The O Street Market exemplifies the large, functional, well-designed market buildings erected in DC under the massive public works campaign headed by Alexander “Boss” Shepherd. After the Civil War, DC sought to revamp its small-town image. To do so, it laid sewer and water lines, graded and paved streets, planted trees, and removed unsightly nuisances, like the city’s older public markets. Those older markets were replaced by well-designed brick markets such as the O Street Market, built in 1881. When it opened, the market was a popular destination for shopping and served a diverse community. At the time, the Shaw neighborhood was home to residents of many different races and socioeconomic classes, including Germans and other ethnic whites, as well as the Black community. Many residents earned a living working for the government, performing skilled and unskilled labor, and through commerce.
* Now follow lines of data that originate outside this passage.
Al2AsGaIr2Mn2Sr in P4mm, (001) face by ML-r²SCAN -> E_surf 0.85 J/m2
Cr4AlO2 in P63/mmc, (10-11) surface by ML-r²SCAN -> E_surf 1.46 J/m2
Li2BaSn intermetallic in Pmmn, (001) face by ML-r²SCAN -> E_surf 0.47 J/m2
I5Se8 in F-43m, (311) face by ML-r2SCAN+rVV10 -> E_surf 0.16 J/m2
gallium molybdenum oxide (GaMoO4) in Fmm2, (100) face by ML-r²SCAN -> E_surf 0.86 J/m2
MgPdZn intermetallic in Cmcm, (021) face by ML-r²SCAN -> E_surf 1.17 J/m2
cadmium tin oxide (CdSn2O5) in Cmcm, (001) face by ML-r²SCAN -> E_surf 0.97 J/m2
yttrium manganese gallium oxide (YMnGaO5) in Pbam, (211) face by ML-r²SCAN -> E_surf 1.50 J/m2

Output of a DFT surrogate for known or invented materials:

Formula & Symmetry & Method & L* (CIELAB colour) \\
\hline
Sc2ZnGa3 & Fmmm & ML-DFT-r2SCAN & 76.4 \\
La$_5$Pd$_4$Sr & P4/mmm & ML-DFT-r2SCAN & 76.3 \\
CaAl$_4$Si$_2$Mo$_8$As$_2$ & P4$_2$/mnm & ML-DFT-r2SCAN & 76.8 \\
V$_4$W$_3$Se$_{12}$ & Pmm2 & ML-DFT-r2SCAN & 68.3 \\
WSi & P2$_1$3 & ML-DFT-r2SCAN & 70.1 \\
TaNiSi & Pnma & ML-DFT-r2SCAN & 75.3 \\
LiLa$_6$Eu$_2$Ge$_{12}$Pd$_3$ & Pnnm & ML-DFT-r2SCAN & 74.0 \\
FeRhCoAl & F$\bar{4}$3m & ML-DFT-r2SCAN & 81.7 \\
Pt2B & I4/mmm & ML-DFT-r2SCAN & 78.3 \\
MoOsIr$_2$ & Cmcm & ML-DFT-r2SCAN & 82.8 \\
La40Al6Tl5In9Te20 & Cm & ML-r2SCAN+rVV10 & 69.3 \\
Lu$_5$Sn$_3$ & P6$_3$/mcm & ML-DFT-r2SCAN & 76.7 \\
La$_8$RuPt$_2$ & C2/m & ML-DFT-r2SCAN & 81.3 \\
La$_9$Li$_5$Y$_4$ & P4/mmm & ML-DFT-r2SCAN & 84.4 \\
Sc$_9$Ga$_{11}$Ge$_2$Mo$_3$Rh$_2$ & P1 & ML-DFT-r2SCAN & 76.8 \\
Ga$_4$Sn$_4$As$_5$P$_5$Au$_4$ & P1 & ML-DFT-r2SCAN & 72.5 \\
Ti$_{19}$CdSiIr$_2$N$_{16}$ & Pm & ML-DFT-r2SCAN & 79.2 \\
TiAg$_7$Ga$_4$ & P$\bar{3}$m1 & ML-DFT-r2SCAN & 85.7 \\
WRh12Mg3 & P4/mmm & ML-DFT-r2SCAN & 87.5 \\
Re$_4$Sn$_3$Bi & Pm & ML-DFT-r2SCAN & 76.4 \\
Ca$_2$Y$_{10}$Te$_6$AsP$_3$S$_2$ & Pm & ML-r2SCAN+rVV10 & 55.3 \\
Sc3Ag4Sn2 & C2/m & ML-DFT-r2SCAN & 75.4 \\
CaLa2Pt & Cmcm & ML-DFT-r2SCAN & 81.7 \\
NbRhP$_2$ & P6$_3$/mmc & ML-DFT-r2SCAN & 74.8 \\
V4MoMn & P-3m1 & ML-DFT-r2SCAN & 81.2 \\
VNbB$_4$ & Immm & ML-DFT-r2SCAN & 82.9 \\
LuSc2O6 & P-31m & ML-DFT-r2SCAN & 34.2 \\
NbCuSb & Fddd & ML-DFT-r2SCAN & 75.8 \\
MgRhCu$_2$ & I$\bar{4}$m2 & ML-DFT-r2SCAN & 79.8 \\
Ti$_6$P$_5$ & C2/m & ML-DFT-r2SCAN & 76.4 \\
Sm$_3$Zn$_{10}$Ga$_2$Ni$_3$Pt$_{12}$ & I4/mmm & ML-DFT-r2SCAN & 80.6 \\
La$_2$Zn$_4$InAl$_3$ & P$\bar{4}$m2 & ML-DFT-r2SCAN & 80.5 \\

The riots of 1968 left the structure of the market unharmed, but the economic depression that hit the area afterwards resulted in its closure. In 1974, the Market was part of a two-block redevelopment project, the first of major commercial development plans for the Shaw Urban Renewal Area. The market was partially restored and rehabilitated by the Redevelopment Land Agency under the auspices of DC’s Department of Housing and Community Development. In 1977, the O Street Market, along with the entire block bounded by Seventh, Nineth, O, and P Streets was sold to the entrepreneur James C. Adkins for the commercial development of the land and further rehabilitation of the market. The O Street Market formally reopened on February 23, 1980.
In 2003, another renovation was planned when a severe snowstorm caused the roof to collapse. The building’s structure was mostly destroyed, except for parts of its facade. The market has since been restored and is once again being used for business.